**Exercise:** Every single record below is to be reproduced exactly.

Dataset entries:
First-principles data

At the r2SCAN+U level, chromium niobate (I4_1md) shows a volume of 10.9 Å³ per atom.
At the DFT (r2SCAN) level, Sc5C2S3 (R-3m) shows a volume of 15.7 Å³ per atom.
At the hybrid DFT (HSE06) level, AuPdZn2O4 (P2/m) shows a volume of 12.9 Å³ per atom.
At the r2SCAN+U level, cesium metatitanate (Cmce) shows a volume of 22.7 Å³ per atom.
According to r2SCAN+rVV10, AgZn2AlTe4 (I-42m) has a volume of 29.2 Å³ per atom.
According to hybrid DFT (HSE06), W3Mg2O8 (P6_3mc) has a volume of 11.0 Å³ per atom.
At the DFT (r2SCAN) level, IrTc2N (P-6m2) shows a volume of 11.9 Å³ per atom.
At the DFT (LDA) level, Ga2NiY (Cmcm) shows a volume of 16.1 Å³ per atom. Measurements on Ga2NiY (Cmcm) find a volume of 17.18 Å³/atom (diffraction).
At the r2SCAN+rVV10 level, Sc3Pr2S6 (C2/m) shows a volume of 21.9 Å³ per atom.
According to DFT (r2SCAN), Cu2CsSe2 (I4/mmm) has a volume of 24.1 Å³ per atom.
At the hybrid DFT (HSE06) level, WSc2O6 (P4_2/mnm) shows a volume of 11.7 Å³ per atom.
At the DFT (r2SCAN) level, Ba2C12HF (P-6m2) shows a volume of 11.4 Å³ per atom.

**Solution to this exercise:**
First-principles data

At the r2SCAN+U level, chromium niobate (I4_1md) shows a volume of 10.9 Å³ per atom.
At the DFT (r2SCAN) level, Sc5C2S3 (R-3m) shows a volume of 15.7 Å³ per atom.
At the hybrid DFT (HSE06) level, AuPdZn2O4 (P2/m) shows a volume of 12.9 Å³ per atom.
At the r2SCAN+U level, cesium metatitanate (Cmce) shows a volume of 22.7 Å³ per atom.
According to r2SCAN+rVV10, AgZn2AlTe4 (I-42m) has a volume of 29.2 Å³ per atom.
According to hybrid DFT (HSE06), W3Mg2O8 (P6_3mc) has a volume of 11.0 Å³ per atom.
At the DFT (r2SCAN) level, IrTc2N (P-6m2) shows a volume of 11.9 Å³ per atom.
At the DFT (LDA) level, Ga2NiY (Cmcm) shows a volume of 16.1 Å³ per atom. Measurements on Ga2NiY (Cmcm) find a volume of 17.18 Å³/atom (diffraction).
At the r2SCAN+rVV10 level, Sc3Pr2S6 (C2/m) shows a volume of 21.9 Å³ per atom.
According to DFT (r2SCAN), Cu2CsSe2 (I4/mmm) has a volume of 24.1 Å³ per atom.
At the hybrid DFT (HSE06) level, WSc2O6 (P4_2/mnm) shows a volume of 11.7 Å³ per atom.
At the DFT (r2SCAN) level, Ba2C12HF (P-6m2) shows a volume of 11.4 Å³ per atom.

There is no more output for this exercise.